People do not like to have to say “please sir, take my money.” Business buyers do considerable research before they engage with your sales team. They already have some information, probably about other companies as well as yours. Roughly two-thirds of business buyers have spent three hours or more doing research. The same percentage has used mobile devices for at least some of their research. At least some of these buyers will use mobile devices for their inquiries. If your website cannot be clearly read on a mobile device as well as a laptop or desktop, fix your website.
Potential business buyers have usually checked out other firms — frequently three or more — so it is very much in your interest to send them a rapid answer. A majority want an answer within 24 hours. An overwhelming majority want a response within 48 hours.

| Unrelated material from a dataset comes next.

DFT results

formula	space group	method	N(E) within ~0.2 eV of EF [states/eV per atom]	maximum site-projected spin moment [μB]
monoclinic Cr₂CuS₄	P2/m	SCAN	0.437	2.849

Three quarters of business survey respondents said the first company to respond has a sales advantage. Fewer than 2% thought being first would be a disadvantage. So, we can assume that there is little disadvantage, and more potential, in responding to an inquiry quickly and accurately, setting the bar for the sale.
Answer their questions by the method or methods they prefer — ask them and listen to what they say — e mail, phone, mobile media, carrier pigeon, even snail mail. You can be persistent and send a follow-up response; but don’t overdo it. Spamming a person does not mean a company cares.

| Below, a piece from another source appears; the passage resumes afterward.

Simulation summary

Q: What does DFT (PBEsol) give for Pb$_6$Sn$_2$Se$_3$Te$_5$ (Amm2) (under biaxial strain of +0.5% in the (001) plane)?
A: The energy relative to the unstrained cell is 0.622 meV/atom and the mean in-plane stress, positive in tension is 0.661 GPa.

Q: What does PET-OMat-S+D3(BJ) (machine-learned potential) give for WMo$_3$S$_8$ (P$\bar{6}$m2) (+1.5% uniaxial deformation along [11$\bar{2}$0])?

The business world is becoming more and more competitive. Sales are even more competitive. You have to convince customers not only to like your product but to like you and your company. A major part of effective sales is to relate your product or service to the client’s needs. You cannot relate to the client unless you communicate with the client, starting with a timely and accurate answer to the potential client’s initial inquiry. If you are selling something, a slow, inaccurate, or rude response is going to make the client wonder, “If this is what they are like before the sale, how will he or she be after the sale?” A polite, and quick, response, even if it does not earn the sale, leaves a good taste in the mouth of the potential client. They may seek you out in the future. They may comment favorably if a friend at another company asks about you. On the other hand, seeming not to care enough at least to answer initial questions is a very bad start to what you want to be a good business relationship.

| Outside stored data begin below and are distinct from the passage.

Crystal & Symmetry & System & Theory & Result \\
\hline
monoclinic ordered InAl0.5Ga0.5MgO4 & Pm & - & PBE & mean separation ⟨d⟩ between gallium and its 5 closest neighbors 1.966 Å; mean separation ⟨d⟩ between aluminum and its 5 closest neighbors 1.893 Å \\
tetragonal YScN2(110) & P4/mmm & 9.5 Å slab & PBE & conduction band minimum below the vacuum level 3.01 eV \\
orthorhombic Cu2SrO3 & Cmmm & - & PBEsol & mean atomic volume 13.1 Å³/atom \\
CoAg & R-3m & (10-10) surface, 5.5 Å film & r²SCAN & magnetic moment 0.94 μB per atom \\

As a seller, you have to adapt to the new world — of speed and of a lot of choices. Ticking off clients runs a major risk of losing the sale and tarnishing your brand. People are not going to want to beg you to take their money. Potential customers expect speed, courtesy, accuracy, and signs of interest in them from the start. Buyers are looking for partners, not just vendors and suppliers. Give them what they ask for.
Remember that you need customers more than they need you.